There are two kinds of custom white balance.
The first method is to take a photo of something white in your shooting environment, then selecting that photo as the basis for you custom white balance correction. The results are more custom to your shooting space. Some photographers just carry a white handkerchief and take a picture of that. On the trails I once took a shot of a white trail marker. Worked great.
The second involves using a white card. The more finicky love this.
(Note: A gray card is more often used for setting exposure)
Summary
You can compensate for light temperatures that produce dominant warm to cool color tones using the white balance function. When the camera has the right benchmark for white, it then renders colors that are more natural.




6 Comments
I took pictures at my friends wedding just for my own not as their photographer and some of the pictures of her wedding dress were a yellowishcolor. Should I have used a white/gray card before I started taking the pictures.?So how does the card work, just take a picture of it first before I take wedding pictures? I am new to this so I can use all the help I can get. Thanks
Hi Elsie,
Thanks for sharing your question.
Gray card is more commonly used for setting exposure. I’ve adjusted the article wording from gray card to white card. The white card is used for setting white balance. When taking the white card photo, turn the auto focus on the lens to “off” and fill the frame with white. Take a photo of the white card and select that image as the basis for your custom white balance adjustment setting. Churches indoors will typically have tungsten lighting producing yellowish hues on white that you mentioned.
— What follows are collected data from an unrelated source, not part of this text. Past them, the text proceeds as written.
Relaxed structures from a DFT study of Nb at the coincidence interface of Mo(110) with Si-terminated 3C-SiC(111)

They can include metastable forms and reference structures, such as a clean host or a free molecule. Learned potentials proposed many of the starting structures, and made any amorphous part.

A periodic cell (C40Mo69NbSi40), relaxed in r2SCAN with the first 32 atoms held:
150
Lattice="-2.7286 7.7175 0 -10.9142 0 0 0.1092 -0.5503 23.1472" pbc="T T T"
Si -10.949 0.038 20.033
Si -5.492 0.038 20.033
Si -10.917 6.227 20.016
Si -5.46 6.227 20.016
Si -8.182 1.572 20.094
Si -2.725 1.572 20.094
Si -10.912 3.148 20.081
Si -5.455 3.148 20.081
Si -8.202 4.701 20.083
Si -2.745 4.701 20.083
C -7.278 0.025 20.551
C -1.821 0.025 20.551
C -10.006 4.699 20.576
C -4.549 4.699 20.576
C -12.711 6.24 20.667
C -7.254 6.24 20.667
C -10.028 1.592 20.796
C -4.571 1.592 20.796
C -7.26 3.145 20.77
C -1.803 3.145 20.77
Mo -10.318 -0.107 22.623
Mo -4.861 -0.107 22.623
Mo -8.581 2.448 22.64
Mo -3.124 2.448 22.64
Mo -12.339 5.031 22.587
Mo -6.882 5.031 22.587
Mo -7.63 -0.115 22.688
Mo -2.173 -0.115 22.688
Mo -11.343 2.441 22.689
Mo -5.886 2.441 22.689
Mo -9.587 5.02 22.696
Mo -4.13 5.02 22.696
Mo -9.607 1.706 1.721
Mo -6.872 1.721 1.684
Mo -4.151 1.705 1.72
Mo -1.414 1.721 1.683
Mo -10.551 4.272 1.673
Mo -7.818 4.29 1.712
Mo -5.094 4.271 1.673
Mo -2.361 4.289 1.713
Mo -11.461 6.84 1.713
Mo -6.002 6.84 1.716
Mo -8.7 6.86 1.724
Mo -3.242 6.86 1.722
Mo -10.541 0.417 3.927
Mo -5.082 0.418 3.926
Mo -2.35 0.412 3.946
Mo -11.446 2.989 3.928
Mo -8.713 2.993 3.916
Mo -5.989 2.989 3.926
Mo -3.252 2.991 3.914
Mo -12.343 5.559 3.93
Mo -9.623 5.574 3.941
Mo -6.888 5.558 3.927
Mo -4.166 5.569 3.945
Mo -7.807 0.417 3.951
Mo -6.904 1.695 6.131
Mo -4.187 1.71 6.148
Mo -1.44 1.707 6.138
Mo -10.515 4.266 6.145
Mo -5.053 4.274 6.136
Mo -11.456 6.849 6.14
Mo -8.711 6.838 6.146
Mo -5.989 6.853 6.134
Mo -9.647 1.712 6.152
Mo -7.806 4.264 6.157
Mo -2.345 4.265 6.155
Mo -3.25 6.844 6.152
Mo -10.613 0.394 8.424
Mo -7.915 0.434 8.361
Mo -5.123 0.354 8.416
Mo -2.435 0.46 8.364
Nb -5.95 2.945 8.443
Mo -11.404 2.967 8.416
Mo -8.738 2.98 8.417
Mo -3.239 2.99 8.414
Mo -12.282 5.474 8.393
Mo -6.827 5.496 8.39
Mo -9.568 5.6 8.405
Mo -4.102 5.612 8.41
Mo -1.664 -0.082 10.631
Mo -7.112 -0.05 10.62
Mo -9.964 1.632 10.629
Mo -4.474 1.609 10.63
Mo -1.884 3.202 10.638
Mo -10.22 4.625 10.606
Mo -4.726 4.617 10.62
Mo -12.905 6.277 10.636
Mo -7.38 3.234 10.668
Mo -7.473 6.257 10.651
Si -8.229 1.592 12.525
Si -2.769 1.588 12.525
Si -10.985 3.136 12.531
Si -5.53 3.134 12.528
Si -8.274 4.691 12.538
Si -2.808 4.693 12.524
Si -10.977 6.235 12.517
Si -5.525 6.227 12.521
Si -10.958 0.06 12.561
Si -5.5 0.062 12.562
C -10.049 1.602 13.143
C -4.59 1.602 13.144
C -1.873 3.141 13.147
C -4.61 4.679 13.148
C -7.321 0.057 13.158
C -1.865 0.052 13.158
C -7.33 3.142 13.155
C -10.072 4.682 13.152
C -12.781 6.23 13.165
C -7.328 6.229 13.167
Si -1.858 0.049 15.047
Si -7.314 0.051 15.047
Si -10.042 1.599 15.042
Si -4.585 1.598 15.042
Si -7.318 3.137 15.042
Si -1.862 3.137 15.039
Si -10.048 4.682 15.043
Si -4.588 4.681 15.04
Si -12.766 6.222 15.048
Si -7.31 6.222 15.05
C -9.124 0.058 15.641
C -3.666 0.058 15.642
C -6.399 1.595 15.649
C -0.943 1.594 15.647
C -3.672 3.14 15.65
C -11.855 4.673 15.644
C -6.396 4.673 15.644
C -9.122 6.222 15.646
C -3.664 6.222 15.645
C -9.13 3.14 15.651
Si -9.113 0.053 17.541
Si -3.655 0.053 17.541
Si -11.845 4.675 17.544
Si -6.387 4.675 17.544
Si -3.659 6.217 17.549
Si -6.394 1.596 17.557
Si -0.937 1.596 17.556
Si -9.121 3.142 17.561
Si -3.664 3.142 17.56
Si -9.117 6.218 17.55
C -10.915 0.054 18.143
C -5.458 0.054 18.144
C -10.935 6.221 18.115
C -5.478 6.221 18.115
C -8.213 1.607 18.175
C -2.755 1.607 18.175
C -10.936 3.126 18.171
C -5.479 3.126 18.172
C -8.185 4.676 18.164
C -2.728 4.676 18.164
Relaxed crystal structures

Cr3Be3C (Fd-3m), relaxed in PBEsol:
{"group": "Fd-3m", "origin": 2, "cell": {"a": 10.018}, "sites": [["Be", "16c", 0, 0, 0], ["Cr", "48f", 0.4285, 0.125, 0.125], ["Be", "32e", 0.2068, 0.2068, 0.2068], ["C", "16d", 0.5, 0.5, 0.5]]}

Relaxed crystal structures

LiMg5B10C2 (Amm2), relaxed in r2SCAN:
{"group": "Amm2", "cell": {"a": 7, "b": 8.952, "c": 5.177}, "sites": [["C", "4c", 0.2513, 0, 0], ["B", "8f", 0.25, 0.3336, 0.0003], ["B", "4c", 0.2506, 0, 0.3209], ["B", "8f", 0.2498, 0.1593, 0.839], ["Li", "2a", 0, 0, 0.6603], ["Mg", "2b", 0.5, 0, 0.6611], ["Mg", "4d", 0, 0.3307, 0.6696], ["Mg", "4e", 0.5, 0.3305, 0.6692]]}

Mg3B5C (P-6m2), relaxed in r2SCAN:
{"group": "P-6m2", "cell": {"a": 3, "c": 10.536}, "sites": [["Mg", "2g", 0, 0, 0.1763], ["Mg", "1b", 0, 0, 0.5], ["B", "1c", "1/3", "2/3", 0], ["C", "1e", "2/3", "1/3", 0], ["B", "2h", "1/3", "2/3", 0.3332], ["B", "2i", "2/3", "1/3", 0.3345]]}

NaMg5B10C2 (Amm2), relaxed in r2SCAN:
{"group": "Amm2", "cell": {"a": 7.146, "b": 9.008, "c": 5.203}, "sites": [["C", "4c", 0.2575, 0, 0], ["B", "8f", 0.2557, 0.3324, -0.0019], ["B", "4c", 0.2554, 0, 0.317], ["B", "8f", 0.2569, 0.1606, 0.8387], ["Na", "2a", 0, 0, 0.6682], ["Mg", "2b", 0.5, 0, 0.6595], ["Mg", "4d", 0, 0.3304, 0.6701], ["Mg", "4e", 0.5, 0.3306, 0.6672]]}

Mg3B6C (P6/m), relaxed in r2SCAN:
{"group": "P6/m", "cell": {"a": 7.884, "c": 3.544}, "sites": [["Mg", "6k", 0.2807, 0.8645, 0.5], ["B", "6j", 0.2392, 0.0536, 0], ["B", "6j", 0.48, 0.1021, 0], ["C", "2c", "1/3", "2/3", 0]]}

Mg3B7 (P6/m), relaxed in r2SCAN:
{"group": "P6/m", "cell": {"a": 8.037, "c": 3.534}, "sites": [["Mg", "6k", 0.2803, 0.859, 0.5], ["B", "6j", 0.2347, 0.0466, 0], ["B", "6j", 0.4746, 0.0949, 0], ["B", "2c", "1/3", "2/3", 0]]}

Mg3B5C (P-6m2), relaxed in PBEsol:
{"group": "P-6m2", "cell": {"a": 2.997, "c": 10.541}, "sites": [["Mg", "2g", 0, 0, 0.1765], ["Mg", "1b", 0, 0, 0.5], ["B", "1c", "1/3", "2/3", 0], ["C", "1e", "2/3", "1/3", 0], ["B", "2h", "1/3", "2/3", 0.3336], ["B", "2i", "2/3", "1/3", 0.3347]]}

Mg3B5C (Amm2), relaxed in r2SCAN:
{"group": "Amm2", "cell": {"a": 3.492, "b": 3.001, "c": 15.63}, "sites": [["C", "2a", 0, 0, 0], ["B", "2a", 0, 0, 0.1059], ["B", "2a", 0, 0, 0.3332], ["B", "2a", 0, 0, 0.4451], ["B", "2a", 0, 0, 0.6624], ["B", "2a", 0, 0, 0.776], ["Mg", "2b", 0.5, 0, 0.2204], ["Mg", "2b", 0.5, 0, 0.5554], ["Mg", "2b", 0.5, 0, 0.8855]]}

Mg3B5C (R32), relaxed in r2SCAN:
{"group": "R32", "cell": {"a": 5.202, "c": 10.487}, "sites": [["C", "3a", 0, 0, 0], ["B", "6c", 0, 0, 0.3323], ["B", "9d", 0.3205, 0, 0], ["Mg", "9e", 0.6693, 0, 0.5]]}

Mg3B5C (P-62m), relaxed in r2SCAN:
{"group": "P-62m", "cell": {"a": 5.193, "c": 7.019}, "sites": [["B", "1a", 0, 0, 0], ["C", "2c", "1/3", "2/3", 0], ["B", "3f", 0.3441, 0, 0], ["B", "1b", 0, 0, 0.5], ["B", "2d", "1/3", "2/3", 0.5], ["B", "3g", 0.3336, 0, 0.5], ["Mg", "6i", 0.6693, 0, 0.257]]}

Mg3B5C (Cmmm), relaxed in r2SCAN:
{"group": "Cmmm", "cell": {"a": 2.996, "b": 15.596, "c": 7.016}, "sites": [["C", "4i", 0, 0.1122, 0], ["B", "4i", 0, 0.2219, 0], ["B", "4i", 0, 0.443, 0], ["B", "4j", 0, 0.1113, 0.5], ["B", "4j", 0, 0.2222, 0.5], ["B", "4j", 0, 0.4441, 0.5], ["Mg", "4k", 0, 0, 0.2577], ["Mg", "8n", 0, 0.3326, 0.2558]]}
Relaxed point defects in NiHfPd (P4/nmm)

Each is one defect in a periodic cell, named by the atoms that it adds and removes. Nearby atoms may have rearranged, and its site needn't be the most stable one. Unless it was free, the lattice is the bulk crystal's, which may come from another functional.

One Ni vacancy (Hf16Ni15Pd16), relaxed in r2SCAN:
47
Lattice="-6.6021 -6.6021 0 6.6021 -6.6021 0 0 6.6021 8.4869" pbc="T T T"
Ni 0.825 -9.114 0.632
Ni -2.512 -5.777 0.632
Ni 0.825 -5.777 0.614
Ni 4.162 -5.777 0.632
Ni 0.825 -2.44 0.632
Ni -2.476 -9.078 0.682
Ni -2.476 -2.476 0.682
Hf -0.834 -10.72 1.942
Hf -4.117 -7.436 1.942
Hf -0.835 -7.437 1.944
Hf 2.485 -7.437 1.944
Hf -4.117 -4.117 1.942
Hf -0.835 -4.117 1.944
Hf 2.485 -4.117 1.944
Hf -0.834 -0.834 1.942
Pd 0.825 -5.777 3.332
Pd 0.825 0.825 3.323
Pd 0.825 -9.065 3.405
Pd -2.463 -5.777 3.405
Pd 4.114 -5.777 3.405
Pd 0.825 -2.488 3.405
Pd -2.476 -2.476 3.452
Pd 4.126 -2.476 3.452
Pd -4.164 -4.164 5.044
Pd -0.787 -0.787 5.044
Pd 2.438 -0.787 5.044
Pd -0.787 2.438 5.044
Pd -0.703 -7.305 5.133
Pd -0.703 -4.249 5.133
Pd 2.353 -4.249 5.133
Pd -4.249 -0.703 5.133
Hf -2.476 -2.476 6.375
Hf 4.126 -2.476 6.375
Hf 0.825 -2.482 6.516
Hf -2.482 0.825 6.516
Hf 4.132 0.825 6.516
Hf 0.825 4.132 6.516
Hf 0.825 0.825 6.566
Hf 0.825 -5.777 7.087
Ni -0.976 -3.975 7.839
Ni 2.627 -3.975 7.839
Ni -3.975 -0.976 7.839
Ni 5.626 -0.976 7.839
Ni -0.873 -0.873 7.82
Ni 2.523 -0.873 7.82
Ni -0.873 2.523 7.82
Ni 2.523 2.523 7.82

I think that just taking of photo of the bride’s dress would have worked very well for setting your custom white balance.
You set up your white balance indoors with artificial light, then you’ll need to do this again outdoors for natural light. There are very distinct differences in these kinds of light. Setting the white balance for each would better keep colors consistent.
It might seem cumbersome at first, but when you get familiar, it only takes seconds.
Check your camera user guide for specifics. It’s something like this…
- Photograph a white object.
- Select Custom White Balance.
- Select the image.
- Set Custom White Balance.
When one person asks a question, twenty others were too shy to ask.
So you’ve helped others!
Thanks again for taking the time to ask your question Elsie.
Best regards,
Marc
I am travelling the coast of Western Australia where the sun itself appears a blood red colour as it sets.. In my photos the sun appears white or cartoon yellow and the surrounding area the red colour. Can you help? I have tried adjusting the white balance (and lots of other things) to no avail,
Hi Glennie,
After reviewing your shot at http://therealdotin.com/phpbb/viewtopic.php?f=12&t=46031, I opened your jpeg as Camera Raw and adjusted the White Balance. I’m not certain I was able to achieve what you were looking for.
One thing is for certain. The human eye and what’s it’s capable of perceiving versus a digital camera, the human eye always wins.
I think you’re most likely doing things correctly. When taking photos while traveling, I’ve also learned not to rely on my camera’s little preview screen too much. Viewing them on well calibrated computer monitor better demonstrates the results.
I did add a few more notes regarding white balance back at the Sharing Forums.
Thanks so much for dropping by and sharing your question Glennie!
I know exactly what you are expressing.
My Canon Coolpix L24 was the same way until I tried different settings today and the one that worked was selecting Easy Auto Mode and Flash. That took the yellow out.
Hi Wendy,
Thanks for dropping by and sharing your comments.